Conversation state across turns lives somewhere. Where you put it shapes latency, cost, scale, and capability. Three layers — in-memory, fast KV, persistent — each fit different requirements. Getting this wrong creates lag, lost context, or runaway memory.
In-memory per process
Simplest. Conversation lives in agent runtime memory. Works for single-server, small-scale. Breaks on restart (lost state) and horizontal scaling (server affinity needed). Fine for hackathons; not production.
Fast KV (Redis, DynamoDB)
Conversation state serialized + stored. Read/write per turn (5-20ms added latency). Survives restarts. Scales horizontally. TTL for expiry. The production default for chat agents.
Append-only event log
Each turn is an event written to a log (Kafka, EventStore).
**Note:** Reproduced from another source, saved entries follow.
C 6.781 9.597 9.377
H 7.715 4.202 9.499
H 8.104 6.241 9.504
H 6.705 7.421 9.509
C 2.819 4.078 9.636
C 2.821 0.467 9.703
H 1.989 6.047 9.832
C 5.346 4.311 9.957
H 1.995 8.622 10.018

A cell of the glass, at a fixed density (C77H74), relaxed in r2SCAN+rVV10:
151
Lattice="10.0684 0 0 0 10.0684 0 0 0 10.0684" pbc="T T T"
C 8.433 9.316 0.079
C 6.743 3.933 0.254
C 9.278 3.866 0.273
H 5.412 0.345 0.512
C 4.263 3.279 0.507
C 0.889 7.689 0.544
C 5.732 3.16 0.674
H 5.471 6.866 0.729
H 7.367 6.945 0.742
C 2.295 7.228 0.7
C 1.602 3.819 0.752
H 2.304 6.134 0.762
H 1.566 10.026 0.825
H 4.234 5.646 0.871
H 3.287 0.202 1.039
C 8.031 4.065 0.961
C 0.293 4.152 1.062
C 7.781 8.986 1.198
H 0.484 8.37 1.278
C 5.549 0.015 1.539
H 5.998 2.494 1.487
C 4.882 6.294 1.451
C 2.347 0.094 1.574
C 7.737 7.538 1.578
H 7.444 0.932 1.69
H 5.074 9.111 1.651
H 9.705 0.67 1.838
C 3.702 3.548 1.819
H 8.725 7.136 1.795
C 2.406 4.009 1.876
C 2.95 7.753 1.948
H 5.575 5.678 2.013
C 7.01 10.037 1.951
H 2.139 1.037 2.082
H 8.77 2.147 2.097
H 5.006 0.71 2.179
C 8.012 4.586 2.269
C 4.126 7.235 2.307
C 0.269 4.664 2.356
H 7.1 7.341 2.44
C 9.558 1.521 2.503
H 0.405 2.11 2.491
C 2.371 8.991 2.578
H 7.022 4.705 2.678
H 9.527 8.753 2.704
H 1.336 8.768 2.843
C 1.575 4.615 2.867
C 4.467 3.582 3.03
C 9.173 4.967 3.032
H 5.381 3.01 3.085
H 4.648 7.632 3.168
C 7.06 9.869 3.46
H 3.5 1.23 3.582
H 6.599 8.91 3.703
H 6.972 2.531 3.817
C 9.258 8.693 3.753
H 6.413 0.553 3.919
C 9.265 1.088 3.932
H 8.721 7.763 3.908
C 3.054 9.268 3.862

Current state = fold of events. Auditable, replayable, debuggable. Higher write cost; lower for queries. Right for compliance-sensitive domains.
What to store
Full transcript: simple, expensive (long convos blow up). Summarized recent + verbatim last N: balanced. Structured state (extracted facts, current intent) + transcript reference: clean separation but more code. Pick by recall needs.
Cleanup policy
Conversations end. Define end-of-session (idle > 30 min, explicit end, user logout). Archive ended conversations to cold storage if you need long-term retention. Don't pile active session data forever; costs and discoverability both suffer.